Ok, so he didn’t invent keeping possession, but the 1960s saw quite a few ‘good versus evil’ moments where the purist, passing teams met the destroyers who only wanted to break up the game, keep clean sheets and win by scoring on the break.

The video above of Celtic’s 1974 European Cup defeat to Atletico Madrid is a perfect example of Jimmy Johnstone’s ‘good’ versus ‘evil’ of the team that kicked him off the pitch.

Cruyff’s vision, his way of seeing a game that made everything simpler and easier, meant keeping possession and making the ball do the work. It wasn’t just the Netherlands, Ajax and Barcelona that bought into it.

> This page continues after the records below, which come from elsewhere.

CuFeBi (P4/nmm)

CuFeBi was derived from CuFeSb (P4/nmm) by replacing Sb by Bi.

Structure relaxed by PBEsol in the program VASP. Also run on that structure: the hybrid HSE06 (our DFT code).

Computing times, on virtual CPUs of a shared AMD EPYC server
Method | k-points | One run
PBEsol (VASP) | 9×9×6 | not given
SCAN+rVV10 (VASP) | 9×9×6 | not given
r2SCAN (our DFT code) | 9×9×6 | 56 s on 1 CPU
HSE06 (our DFT code) | 7×7×5 | 50 s on 6 CPUs
PBEsol+DMFT (w2dynamics) | 12×12×8 | not given
One run is the wall time to compute the 6-atom cell from scratch, at fixed geometry with those k-points, plus any analysis of its bands, orbitals and charges, which differs between methods. DMFT's k-points and times are for primitive cells, which can have fewer atoms, and one run covers its bands and all the iterations of its loop.

The anisotropy is the energy with the spins across an axis, as a mean over such directions, less that with them along it. Here that axis is the crystal's main axis of symmetry. It is the spin-orbit part alone, with no dipolar or shape energy, for a perfectly ordered crystal at 0 K, from the magnetic force theorem on a finer k-mesh than the one listed (in the first method, 17×17×10). In tests on 17 metals, PBEsol gave the measured sign for 16, but came within a factor of two for only 10. HSE06 tends to make a metal's bands too wide and its moments too large, so a GGA is often nearer to measurement. Bulk CuFeBi was computed with parallel spins. At its relaxed geometry under PBEsol, the lower of two antiparallel starts ends about 30 meV per magnetic atom higher, and no other order was tried.

Method | Formation energy (eV/atom) | Spin moment per atom (μB) | Volume per atom (Å³) | Magnetocrystalline anisotropy (positive for an easy axis), in meV/atom
PBEsol | 0.188 | 0.80 | 16.79 | −0.226
HSE06 | n/a | 0.92 | n/a | n/a

It has no band gap in PBEsol. It has none in HSE06 either. In our DFT code, PBEsol gives a magnetocrystalline anisotropy (positive for an easy axis) of −0.278 meV/atom. With levels on about a quarter more k-points along each axis than its usual fine mesh, PBEsol gives a magnetocrystalline anisotropy (positive for an easy axis) of −0.197 meV/atom. rVV10 in our DFT code disagrees on the magnetocrystalline anisotropy (positive for an easy axis), giving −0.320 meV/atom. Dynamical mean-field theory (PBEsol+DMFT in w2dynamics; U = 6.6 eV and J = 0.82 eV on Fe d) describes the paramagnet at 600 K. Such results depend on U and J. The paramagnet is a metal whose carriers scatter strongly off the large moments of Fe, so no mass enhancement is given. It has unscreened d moments of up to 2.0 μB.

At 0 K, PBEsol finds no imaginary vibration at the zone centre, though the machine-learned potential PET-OMat-S finds a vibration that is very soft or unstable. In PBEsol it is unstable against its elements.

The crystal is tetragonal (P4/nmm). Its primitive cell in extended XYZ format, in Å:
6
Lattice="3.9263 0 0 0 3.9263 0 0 0 6.536" pbc="T T T"
Fe 0 0 0
Fe 1.963 1.963 0
Cu 1.963 0 1.587
Cu 0 1.963 4.949
Bi 1.963 0 4.5
Bi 0 1.963 2.036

“We played for a 0-0 draw away from home… it was important that we could do that [defend well]” – Ruud Krol on Ajax’s 1-0 aggregate win over Benfica in the 1972 European Cup semi-final.

Perhaps the least likely, but possibly the most important contribution that Cruyff made to football. Sometimes you can’t win every game 6-0 and attain 70% of the ball possession. In fact, you can rarely do that.

The game is about beauty and simplicity, sure, but it’s also about making sure you don’t wander into a bad neighbourhood and get mugged. Don’t lose the ball in a bad area. It’s simple, but it’s effective… it’s pragmatic too – if you’re going to play a beautiful passing game, you’re going to lose the ball. Just make sure you don’t do it somewhere they can score.

Pep Guardiola’s teams play on this principle. It’s why the wide players stay wide and the full backs push on. That’s an attacking philosophy at its core, but there’s a pragmatic edge too – if you’re in trouble, play the ball to the wingers. If they lose it, it’s ok because it’s hard to score when you have the ball in your own corner flag.

Louis van Gaal and Cruyff are two men who didn’t really get along, but Cruyff’s pragmatism applies to Van Gaal, too. Pressing the opposition is one thing, but keeping a high line, trying to squeeze the opposition into their own half and making the pitch too small to start attacks easily are all ideas employed by Cruyff at Barcelona that Van Gaal has subscribed to as well.

Although Van Gaal’s last few years in charge of Manchester United show his conservative side, Cruyff too wanted to make sure that his side didn’t lose possession in the wrong place – though Cruyff certainly placed a greater emphasis on risk. They certainly agreed on more than they argued about.